The young man had reportedly been fasting all day in observance of Ramadan and had just gone out to get food when he was attacked.
While social media has documented the worst of the violence, it is also being used to help catch the alleged culprits and clean up the aftermath of the chaos.
British police are using their website to try to catch suspected rioters by posting photos taken from security cameras and asking for the public's help in identifying them.
Britons are also coming together, using Facebook and Twitter to mobilize cleanup efforts. #riotcleanup has had more than 100,000 tweets.
People were also using social media to express their shock, anger and sadness at events such as this tweet from @makeida: "Today I would like to see the mothers of last night's children down on the streets cleaning up after their greedy embarrassment."
Sarah Burnett put a humorous twist on her tweet: "My son went to Clampton Junction for the cleanup today.
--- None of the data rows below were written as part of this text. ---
Computed values

Hf3Ta3BC5 [P1], carbon-site nitrogen (N_C) (site 1 of 5), on 1 of 15 sublattice sites | r2SCAN meta-GGA | density of states N(E) averaged over approximately E_F ± 0.4 eV 0.247 states/eV per atom
Co3NiFe4 [Im-3m] | DFT (PBE) | density of states N(E) averaged over approximately E_F ± 0.4 eV 0.917 states/eV per atom | spin polarization near the Fermi level -65.72 % | max. atomic spin moment m_s 2.800 μ_B
Li4MgHg3 [Im-3m] | DFT (PBE) | density of states N(E) averaged over approximately E_F ± 0.4 eV 0.349 states/eV per atom | shear modulus (VRH average) 16.36 GPa | aggregate Young's modulus Y (VRH) 41.72 GPa | highest Γ-point phonon frequency of the simulation cell 361.2 cm⁻¹ | formation energy referenced to the Pm-3m phases of LiHg and LiMg -12.08 meV atom⁻¹ | polycrystalline Poisson's ratio ν (Hill average) 0.275
Ti2IrPtSi4 [Pm], under +1.5% of biaxial strain in the (100) plane (on the ordered crystal's own axes) | LAK | density of states N(E) averaged over approximately E_F ± 0.4 eV 0.440 states/eV per atom
Ge5C3 [Cm], carbon-site arsenic (As_C) (site 2 of 3), x_As = 16.7% | DFT (PBE) | density of states N(E) averaged over approximately E_F ± 0.4 eV 0.195 states/eV per atom
Ga3AlN2P2 [P3m1], Ge substituting for N (next to 1 Al and 3 Ga), 1 in 8 | PBE+D3(BJ) | density of states N(E) averaged over approximately E_F ± 0.4 eV 0.144 states/eV per atom
LuThAl6 [P-6m2], neutral boron interstitial (B_i), supercell size: 24 atoms | r2SCAN+SOC | density of states N(E) averaged over approximately E_F ± 0.4 eV 0.360 states/eV per atom
Ti8N5 [P-4m2], neutral carbon interstitial (C_i), supercell size: 26 atoms | r2SCAN meta-GGA | density of states N(E) averaged over approximately E_F ± 0.4 eV 0.536 states/eV per atom
MoN [P6_3/mmc] | DFT (PBE) | density of states N(E) averaged over approximately E_F ± 0.4 eV 0.447 states/eV per atom
Ge2InSbTe5 [P3m1], tellurium-site bismuth (Bi_Te) (site 2 of 5), x_Bi = 20% | DFT (PBE) | density of states N(E) averaged over approximately E_F ± 0.4 eV 0.393 states/eV per atom
rock salt HfC | DFT-LDA | density of states N(E) averaged over approximately E_F ± 0.4 eV 0.145 states/eV per atom
MgAl2 [Cmmm], neutral boron interstitial (B_i), supercell size: 36 atoms | DFT (PBEsol) | density of states N(E) averaged over approximately E_F ± 0.4 eV 0.385 states/eV per atom
Ga4AlBi5 [Cm], Si substituting for Ga (site 1 of 2), 1 in 12 | r2SCAN meta-GGA | density of states N(E) averaged over approximately E_F ± 0.4 eV 0.115 states/eV per atom
CuCo2BiO4 [P-1], copper-site manganese (Mn_Cu), on 1 of 4 sublattice sites | DFT (PBE) | density of states N(E) averaged over approximately E_F ± 0.4 eV 0.291 states/eV per atom | spin polarization near the Fermi level 8.69 % | net spin magnetization integrated over the cell 3.469 μ_B | max. atomic spin moment m_s 3.844 μ_B
ScGe2InTe5 [P3m1] | rev-vdW-DF2 (remark: doubtful: the average over energy may be far from the value at the Fermi level itself, and can even change the other way) | density of states N(E) averaged over approximately E_F ± 0.4 eV 0.364 states/eV per atom
TiNb2MoN4 [P-6m2], molybdenum-site antimony (Sb_Mo), on 1 of 4 sublattice sites | DFT (PBE) | density of states N(E) averaged over approximately E_F ± 0.4 eV 0.509 states/eV per atom
Rb [Im-3m] | PBE+D3(BJ) | density of states N(E) averaged over approximately E_F ± 0.4 eV 0.910 states/eV per atom
TaNbC2 [P4/mmm], tantalum-site titanium (Ti_Ta), x_Ti = 25% | BLYP | density of states N(E) averaged over approximately E_F ± 0.4 eV 0.354 states/eV per atom
G-phase Hf6Ni16Ge7, germanium-site indium (In_Ge) (site 2 of 2), on 1 of 7 sublattice sites | DFT (PBEsol) | density of states N(E) averaged over approximately E_F ± 0.4 eV 0.619 states/eV per atom
RhO2 [P4_2/mnm], oxygen-site fluorine (F_O), on 1 of 16 sublattice sites | r2SCAN meta-GGA | density of states N(E) averaged over approximately E_F ± 0.4 eV 0.544 states/eV per atom
Ti2CuAl [Pmmm] | DFT (PBE) | density of states N(E) averaged over approximately E_F ± 0.4 eV 0.945 states/eV per atom
TaC [Immm] | DFT (PBE) | density of states N(E) averaged over approximately E_F ± 0.4 eV 0.311 states/eV per atom
RbWN2F [P4/mmm], neutral rubidium-site vacancy (V_Rb), supercell size: 30 atoms | DFT (PBE) (remark: doubtful: the average over energy may be far from the value at the Fermi level itself, and can even change the other way) | density of states N(E) averaged over approximately E_F ± 0.4 eV 0.365 states/eV per atom
nickeline (NiAs) [P6_3/mmc], (11-20) facet, slab thickness = 5.4 Å | DFT (PBE) | density of states N(E) averaged over approximately E_F ± 0.4 eV 0.643 states/eV per atom
CsCu4As3 [P4/mmm], arsenic-site silicon (Si_As) (8-fold site), on 1 of 12 sublattice sites | DFT-LDA | density of states N(E) averaged over approximately E_F ± 0.4 eV 0.476 states/eV per atom
HfZr2CN2 [P3m1], nitrogen-site sulfur (S_N) (next to 3 Hf and 3 Zr), x_S = 25% | DFT (PBEsol) | density of states N(E) averaged over approximately E_F ± 0.4 eV 0.340 states/eV per atom
W2NbCrN4 [P3m1] | r2SCAN meta-GGA | density of states N(E) averaged over approximately E_F ± 0.4 eV 0.467 states/eV per atom
Sn2SiGe3 [P3m1] | DFT (PBEsol) | density of states N(E) averaged over approximately E_F ± 0.4 eV 0.092 states/eV per atom
SiMoN2 [P3m1], neutral molybdenum self-interstitial (Mo_i), supercell size: 36 atoms | DFT (PBE) | density of states N(E) averaged over approximately E_F ± 0.4 eV 0.222 states/eV per atom
HfTa2NbN4 [P-6m2] | AM05 | density of states N(E) averaged over approximately E_F ± 0.4 eV 0.230 states/eV per atom
Co2NiSi6 [P-3m1] | vdW-DF-cx | density of states N(E) averaged over approximately E_F ± 0.4 eV 0.242 states/eV per atom
AgCu [P4/nmm] | AM05 | density of states N(E) averaged over approximately E_F ± 0.4 eV 0.287 states/eV per atom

Can you please ask him to do his bedroom next?"
The high penetration of mobile technology in Britain makes the country a fertile ground for using social media in these types of situations, says Boler.
There are 62.5 million cell phones in a country with a population of about 61 million. The average user has 1.8 mobile phones and that figure is expected to rise to two per user soon.
The rise in ownership is attributed to people having one cell for personal calls and a BlackBerry for work.
Social media has been at the forefront of unrest for at least two decades, says Boler, pointing to the videotaped beating of Rodney King by four Los Angeles police officers in 1991.
When those officers were acquitted of assault in the case in April 1992, it sparked vicious riots in L.A. Fifty-five people were killed in several days of rioting, looting and retaliatory attacks against whites and Asians. About 2,000 people were injured, and another 12,000 arrested.
A second iconic video from those riots is of Reginald Oliver Denny, a white truck driver who was dragged from his vehicle and beaten by a black mob.